The final decision will not include Huawei Technologies as one of the contenders.

ICT Minister Anudith Nakornthap claimed yesterday that he had never intimated that Shenzhen Scope Scientific Development had won the bidding. He insisted that he only pointed the company out because it was offering the lowest price compared to other firms.

However, upon a review of a reporter's recording of the interview, it appeared as if Anudith was indeed indicating that the bidding had been concluded after Shenzhen Scope Scientific Development received "the highest score". He did not say then that another round of bidding would be required, and virtually all newspapers published reports confirming Shenzhen Scope Scientific Development as the winner.

Anudith said yesterday that the computers-for-children policy committee chaired by Education Minister Suchart Tadathamrongvej would make a decision today after considering final offers from Shenzhen Scope Scientific Development and two other firms. Anudith is also a member of the committee.

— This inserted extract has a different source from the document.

LAK on r2SCAN geometries predicts that an O atom (bonded to 1 Ga and 2 Zn at 1.79 to 1.96 Å) in a-InGaZnO4 obtained at a quenching rate of 270 K ps⁻¹ (defect-free, quenched sample 7) (remark: such values missed their lab check; a learned potential made the glass) has a ¹⁷O quadrupolar coupling constant C_Q of 5.17 MHz.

The government plans to acquire 900,000 tablets for schoolchildren to fulfil an

election promise. The apparent flip-flopping in relation to the bidding will certainly raise suspicions of political interference. The other firms involved in the final decision are TCL Corporation and Haier Information Technology.

The ICT minister confirmed that Huawei Technologies, which was the subject of speculation recently, has been counted out of the final bidding. Besides, Anudith said, Huawei's offered price was already too high.

In fact, he said, Huawei did not even participate in the previous round of bidding, in which Scope was declared as "scoring the highest points", while TCL Corp and Haier Information Technology tied with the same points.

Scope offered the lowest price at US$81 (Bt2,481) per tablet, while Huawei offered the tablets for $135 apiece.

"We are not annulling the bidding," Anudith said yesterday. "It was never finalised in the first place."

Apart from pricing, the decision-making committee will today consider production readiness, delivery and after-sale services. Specs will also come into play, sources told The Nation.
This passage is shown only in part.